I tell him, “This reminds me: My brother is getting coaching so he can deal with his big promotion, and the coach told him don’t ask people why. Asking why is aggressive.”
Silence.
“You ask the boys why all the time. You shouldn’t do that.”
Silence.
“Actually most of the questions you ask are aggressive. You don’t ask questions to find out information.”
“Okay,” he says, “You’re right. I’m done talking about this.”
Humph. It’s not satisfying to hear that I’m right. I need it to be more heartfelt.
We drive. I look out the window, listening to ’80s music up front and YouTube videos in back. This is how our car always sounds. I have to develop an ability to not hear anything I’m hearing.
He says, “Who are you calling?”
“I’m calling someone who wants to talk to me.” I want him to say that he wants to talk to me. But he’s not the lying type.

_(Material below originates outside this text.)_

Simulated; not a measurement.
{"formula": "Rh5PtGa6", "space_group": "Immm", "property": "optical response and colour of a metal", "method": {"name": "r²SCAN", "program": "dft", "known_error": "In our tests on 21 metals, its reflectance near 633 nm missed the measured one by 4 percentage points in the median, but by 19 to 28 in copper, TiN and AuAl₂, and in an earlier test by 38 in VN."}, "notes": ["The spectrum is that of independent particles, without local fields or spin–orbit coupling. The free electrons' damping isn't calculated, but taken as 0.1 eV. The transitions between bands are smeared by 0.1 eV, and their lifetimes, which would smooth peaks and dips, are left out.", "A reflectance is a flat surface's at normal incidence, and the colour is that of its mirror reflection in daylight. They and ε are means over polarisations. The film is free-standing and has that mean ε, and the sunlight is AM1.5G. The sphere is far smaller than the wavelength, and a value for a range is a mean over photon energy.", "The lowest plasmon is taken as the first energy at which ε₁ rises through zero with an ε₂ under 2, or under 5 if that zero is sharp. The strongest peak of energy loss can lie far higher. Over 8 eV ε₁ often grazes zero, so the plasmon can be many eV wide, and another zero could have counted. Its energy hasn't been tested against measurement."], "structure": {"cell": {"a": 4.128, "b": 6.466, "c": 12.37}, "sites": [["Rh", "2a", 0, 0, 0], ["Rh", "4i", 0, 0, 0.3372], ["Rh", "4j", 0.5, 0, 0.1683], ["Pt", "2d", 0.5, 0, 0.5], ["Ga", "4h", 0, 0.2586, 0.5], ["Ga", "8l", 0, 0.2456, 0.1688]], "relaxed_in": "r²SCAN", "starting_structure": "a calculated one from the Alexandria database"}, "values": {"unscreened_plasma_energy_of_free_electrons_eV": 5.87, "least_unscreened_plasma_energy_over_polarisations_eV": 4.74, "polarisation_of_plasmon_and_onset": "along b", "lowest_plasmon_eV": 18.64, "interband_onset_eV": null, "reflectance_percent": {"450 nm": 46, "550 nm": 44, "633 nm": 50, "650 nm": 51}, "permittivity_at_633_nm": {"ε1": 1.8, "ε2": 12}, "interband_ε2": {"0.5 eV": 20, "0.75 eV": 12, "1 eV": 12, "1.25 eV": 14, "1.5 eV": 14, "2 eV": 12, "3 eV": 13, "5 eV": 5.9}, "colour_CIELAB": {"L*": 73, "a*": 3, "b*": 0, "C*": 3}, "sunlight_absorbed_by_an_opaque_piece_percent": 43, "daylight_through_a_10_nm_film_percent": 32, "width_of_hyperbolic_range_eV": 0.0, "absorption_of_a_small_sphere_in_water_um2_per_um3": {"400 to 700 nm": 17, "700 to 1350 nm": 6.7}, "mean_interband_ε2_from_800_to_2500_nm": 14}, "ground_state": {"method": "r²SCAN", "program": "dft", "energy_above_hull_meV_per_atom": 39, "magnetic_order": "none"}, "notes_on_the_results": {"notes": ["The free electrons' plasma energy is 5.87 eV (4.8 along a, 7.6 along b and 4.7 along c). The plasmon is given for light polarised along b, where the crystal conducts best. That polarisation's ε₁ first rises through zero at 2.36 eV, but with an ε₂ of 9.9 that is too damped to count as a plasmon. The lowest zero that is sharp, or has little loss, is the plasmon at 18.64 eV.", "Up to 8 eV, the mean ε₂ of the transitions between bands has a local peak of 11 at 7.1 eV. For light polarised along b, the ε₂ of the transitions between bands is already over 1 at 0.3 eV, the lowest energy that is looked at, so no onset is given. A clear window, in which it stays under 1 just above the plasmon, is looked for only where the plasmon lies under 5 eV.", "At 633 nm, by axis, ε is 6.3 + 15i along a, −7.1 + 8.0i along b and 6.2 + 15i along c. Depending on the polarisation, it reflects 44% along a, 63% along b and 44% along c, a contrast of 19 points.", "Between 0.5 and 5 eV, a small sphere of it in water absorbs with its most prominent peak at 4.79 eV, where its cross-section for each volume is 48 μm² per μm³ and ε is 0.87 + 7.7i for the polarisation that absorbs most. The sphere's plasmon needs ε₁ near −3.5 and a small ε₂.", "From 1.15 eV to 2.36 eV, ε₁ is negative for one polarisation and positive for another, and that is the widest of several such stretches. But to count as hyperbolic it has to be larger in size than ε₂ in both, and no such range is 0.05 eV wide. Within that stretch it comes nearest at 2.00 eV, where ε is 6.4 + 15i along a, −6.1 + 7.9i along b and 6.3 + 15i along c."]}, "run_times": {"this_property": ["r²SCAN single point with independent-particle optics (12 atoms, 432 k-points, 175 bands, k·p interpolation between the k-points): 4.1 min on 4 vCPUs (AMD EPYC)."]}}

I call Melissa. No answer. I call my brother who does not work in an office. No answer. My other two brothers work in an office. There is no one else for me to call except Peter who works for me full time, so it’s like it’s his job to answer the phone if I call.
I never call him, so he’s probably thinking that I must be lonely, but I don’t want him to know I’m lonely. So I talk about official business, like whether he learned how to edit photos for my blog.
He says he resized some photos from Brittney Wright. A food photographer who organizes food by color.
My son pipes up from the back seat: “I can do that in Photoshop. How much would you pay me?”
I tell my son I will pay him $2.50 per photo, and he says, “Oh, I didn’t really want a job. I just wanted to try one photo to see if I could do it. Can I have $1.25 to buy a gem for my Pokemon?”
There is a bad lesson here, I just can’t pick it out. I think the lesson is that when you are with your kids, have a friend who you can call so you don’t have to hear how your kids do not want to work for money.
I am still not talking to my husband as he drops us off at the cello lesson. He is excited for disc golf and has forgotten that I am in a fight with him.
I gave up on the silent treatment early in our relationship when, after a week of silent treatment, he called my assistant to tell her that she’s really done a great job of helping us and we’re getting along better than ever.
Why don’t I have something like disc golf that makes me not care if we’re not talking?
And why do I ask myself why? Its aggressive. I need to treat myself better.
I need to practice being good at marriage. I remember when I went to graduate school for writing and all I wrote about was my sex life, and the professor told the class we write about what we we yearn for.
Which means I am yearning for more conflict. I cannot get it from my husband. And I don’t even have a friend I can call to say, “I just called to say hi and engage in conflict.”
Practicing being good at marriage is really just practicing being a reasonable, rational adult. Taking personal responsibility means giving up the joys of passive-aggressive behavior.
It occurs to me that the reason people don’t practice is not because they don’t know the best way to practice. It’s because practicing sucks. It’s not the fun part.
I want to practice reading lots of comments on a blog post. I want to practice something that depends on someone else doing the work.
“Which means I am yearning for more conflict.”
The fact that you’re able to recognize and acknowledge this in yourself is just amazing. Not many people can do that.